London Design Festival returns for the 16th year in 2018, celebrating 10 years at the V&A as the official Festival hub. London will be transformed with an inspiring programme of landmark projects, installations and events from 15-23 September 2018.
London Design Festival’s vision is to celebrate and promote London as the design capital of the world. In 2017, the Festival welcomed a record-breaking 450,000 individual visitors from over 75 countries. These visitors contributed to an overall 991,000 visits to London Design Festival events with 150,000 people passing through Broadgate each day having the opportunity to see Landmark Project Villa Walala. In addition, London Design Festival helped drive a total of 173,250 visits to the V&A over the Festival period with 22% of those surveyed saying they had never visited the museum before and were driven there by the Festival. Flynn Talbot’s Reflection Room and Ross Lovegrove’s Transmission installations were particularly popular.
London Design Festival will launch a series of city-wide commissions and installations. Returning for their fifth London Design Festival is The American Hardwood Export Council (AHEC), with a playful, ambitious and immersive Tulipwood structure, which will be the first installation ever to be located in the new Sackler Courtyard at the V&A.
MULTIPLY - Waugh Thistleton Architects, supported by The American Hardwood Export Council and Arup
London Design Festival has collaborated with Waugh Thistleton Architects, the American Hardwood Export Council (AHEC) and ARUP to create MultiPly, an interactive modular maze-like installation in The Sackler Courtyard at the V&A, that will encourage visitors to re-think the way homes and cities are designed and built. This pavilion will delve into two of the current global challenges - housing and climate change - and will present the fusion of modular systems and a responsible choice of materials as a vital solution.

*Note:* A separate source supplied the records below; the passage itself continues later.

Calculated properties

* chalcopyrite MgGeP2, Ni on the Ge site (NiGe), 1 in 8: BEEF-vdW substitution energy 1.69 eV
* Ca2Mg3Zn in P63/mmc, (10-10) facet, 10.6 Å film: r2SCAN vacuum work function 3.18 eV
* Ba3Er2O5Cl2 in I4/mmm, neutral O vacancy (6-fold site), 24-atom cell: PBEsol average outward relaxation of the first-neighbor shell around the defect -0.050 Å, maximum atomic displacement in the host lattice 0.056 Å
* NbRh2Pd in P4/mmm: r2SCAN density of states N(E) averaged over approximately EF ± 0.4 eV 0.631 states/eV per atom
* half-Heusler VRuSb, (110) facet, 6.3 Å film: r2SCAN mean nearest-neighbor separation 2.484 Å, distance between the top and bottom atomic planes of the slab 4.715 Å, shortest interatomic distance d_min 2.339 Å
* ScPd4Au3 in I4/mmm: PBEsol compression modulus 176 GPa
* InGa3Se3S in Pm, sheet, 2 layers: HSE06+D3 mean nearest-neighbor separation 2.431 Å, height difference Δz between the highest and lowest atoms 13.28 Å, mean interlayer distance 8.247 Å
* 3C-Ag, (311) facet, 7.3 Å film: r2SCAN γ_surf 1.05 J m⁻²; vs measured: Ag (Fm-3m): mean surface energy 1.14 J/m² (crystal-vapour)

This three-dimensional permeable structure will be built out of a re-usable panel system made with 60 cubic metres of American Tulipwood, and it will explore ways in which modular architecture can be developed and enjoyed. “The structure will lead people a merry dance up and down staircases and across bridges exploring space and light,” says architect Andrew Waugh. “The experience will provide previously unseen framed glimpses of the V&A and the courtyard below.”